Memory leaks are a common problem in software development, and they can happen for various reasons. At Paxos, we’ve had several memory leaks over the years in our various services. Each instance is unique, and they’re always a challenge to solve. However, over time, we’ve become better at solving them. We’ve achieved this by enabling great tooling for our Golang applications to root cause and resolve the issues quickly.
In this blog post, we’ll discuss how you can identify a memory leak, debug memory leaks for Golang applications, and, finally, an interesting case of the most difficult memory leak we’ve had to debug.
How can you tell you have a memory leak?
At Paxos, we run applications with very high uptime and low latency. As a result, we follow strict uptime and latency Service Level Obligations (SLOs). To successfully meet our SLOs, we leverage a range of great monitoring tools. We watch for signs of degradation in many aspects of our applications so we are alerted when they are not operating correctly and then can act quickly.

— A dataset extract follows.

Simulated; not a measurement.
{"formula": "LaAu3Ga2", "space_group": "C2/m", "property": "plasma frequency and Fermi velocity", "method": {"name": "r²SCAN", "program": "The DFT code and BoltzTraP2 26.3.1", "known_error": "In our tests on 28 metals, its plasma frequencies missed the measured ones by 13% in the median and were mostly too high, most of all in the magnets Fe and FeSn, at 1.7 and 2.6 times the measured."}, "notes": ["BoltzTraP2 interpolated the bands from 3326 irreducible k-points. The sums over the Fermi surface are at 300 K, without spin–orbit coupling. The plasma frequency is Drude's, unscreened. All electrons are taken to have one mean free path λ, which isn't calculated. Correlations that make electrons heavier are left out."], "values": {"plasma_frequency_eV": 3.42, "rms_fermi_velocity_1e5_m_per_s": 4.53, "resistivity_times_mean_free_path_1e-16_ohm_m2": 20.6, "lowest_plasma_frequency_eV": 2.76, "highest_plasma_frequency_eV": 4.24, "resistivity_times_mean_free_path_along_best_axis_1e-16_ohm_m2": 13.6, "resistivity_times_mean_free_path_along_worst_axis_1e-16_ohm_m2": 30.3}, "structure": {"cell": {"a": 17.059, "b": 4.347, "c": 10.42, "beta": 107.86}, "sites": [["La", "2a", 0, 0, 0], ["La", "4i", 0.1532, 0, 0.6986], ["Au", "2d", 0, 0.5, 0.5], ["Au", "4i", 0.0476, 0, 0.3465], ["Au", "4i", 0.2204, 0, 0.3682], ["Au", "4i", 0.3404, 0, 0.054], ["Au", "4i", 0.3751, 0, 0.8122], ["Ga", "4i", 0.2045, 0, 0.108], ["Ga", "4i", 0.3571, 0, 0.5505], ["Ga", "4i", 0.4786, 0, 0.2343]], "relaxed_in": "r²SCAN", "starting_structure": "a calculated one from the Alexandria database"}, "ground_state": {"method": "r²SCAN", "program": "dft", "energy_above_hull_meV_per_atom": 12, "magnetic_order": "none"}, "notes_on_the_results": {"notes": ["The plasma frequency is 4.24 eV along b, 3.07 at 5° from a and 2.76 at 5° from the normal to the ab plane, with a root mean square of 3.42. On their own k-mesh, these sums have 0.44 states per eV and atom at the Fermi level.", "The resistivity times λ is 13.6 × 10⁻¹⁶ Ω m² along b, 25.4 at 5° from a and 30.3 at 5° from the normal to the ab plane, with a harmonic mean of 20.6."]}, "run_times": {"this_property": ["r²SCAN single point with band energies, 14 runs (18 atoms, 120 k-points): from 34 s (bands at 429 k-points) to 2.2 min (bands at 320 k-points) on 16 vCPUs, summing to 18 min.", "BoltzTraP2, band interpolation and Boltzmann transport, 4 runs (18 atoms): from 4 s (9 bands, 64 irreducible k-points) to 9 s (10 bands, 1,171 irreducible k-points) on 4 vCPUs (AMD EPYC), summing to 23 s.", "BoltzTraP2, band interpolation and Boltzmann transport (18 atoms, 10 bands, 3,326 irreducible k-points): 78 s on 32 vCPUs (AMD EPYC).", "Together these used 5.6 vCPU-hours."]}}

Latency graph of an application with a memory leak
During one instance of a memory leak, we were alerted to increasing latency in our application. The above graph shows the 99th percentile (P99) latency for an application with a real memory leak we encountered at Paxos. Although our P99 latency normally operates around ~30 milliseconds, this application ranged well above that, extending into the 80-140 millisecond range.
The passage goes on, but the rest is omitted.